▸ HOW TO COMPLETE THIS TASK: List every percentage and weight given in the post about stopping junk mail on campus, including the response under it, and say what each one measures.

▸ EXTRACT PROVIDED:
An absolutely phenomenal thing happened earlier this month: The University of Idaho gave the higher education world a blueprint for ridding campus post offices of junk mail. Please run with it! Students, faculty, staff, everyone spread it as fast as you can!

On Nov 2 the University of Idaho announced that it will stop delivering bulk mail on January 1st. After that date, they will send junk mail straight to recycling and notify the senders that they should only keep sending junk mail to University of Idaho addresses if they want to waste their money. It’s absolutely brilliant!

When I worked on a university campus, visiting the post office used to make me sick to my stomach. Reliably, the trash cans (and recycling bins) would be stuffed with unwanted and unsolicited credit card applications and catalogs. I remember thinking about asking the campus post office to refuse bulk mail, but I never took it up with anyone because I figured it would be illegal for a post office to screen mail like that. I guess it isn’t. Or, at least, the counsel at University of Idaho have found away around that problem.

University of Idaho deserves extra commendation for the fact that their waste reduction efforts don’t stop with bulk postal mail. The ban on bulk postal mail is being paired with an aggressive effort to stop on-campus bulk mail. All departments are being encouraged to go electronic with their mass communications.

Congratulations to University of Idaho for leading the way! Let’s hope the idea spreads like a weed!

(I figured that hoping something will “spread like wildfire” might be a little insensitive given recent events.)

 

One Response to “How to Stop Junk Mail on Your Campus”

  1. Nathan Ketsdever says:

    I’ve heard that a response rate of about 2% is common for magazines. That means that perhaps 98% of that bulk mail is wasted. With each person producing about 5 lbs of trash each day. (I wish I knew what the breakdown for that stat was–it has to assume the waste created on farms for our food production–and the C02 created by energy use)

    Thanks for linking to me! Great blog!

▸ GIVEN INFORMATION:
First-principles data

Sn6Ni4Y (001) (space group I-42m, tetragonal) (9.3 Å thick layer) was studied in hybrid DFT (HSE06), where its computed energy gap equals 0.00 eV. Within hybrid DFT (HSE06), the (100) surface of Pt2Pd3Zn2 (space group C2/m) (8.7 Å film) is found to have a computed energy gap of 0.00 eV.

▸ SOLUTION:
- About 2%: the response rate said to be common for magazines
- Perhaps 98%: the share of that bulk mail that is wasted
- About 5 lbs: the trash each person produces each day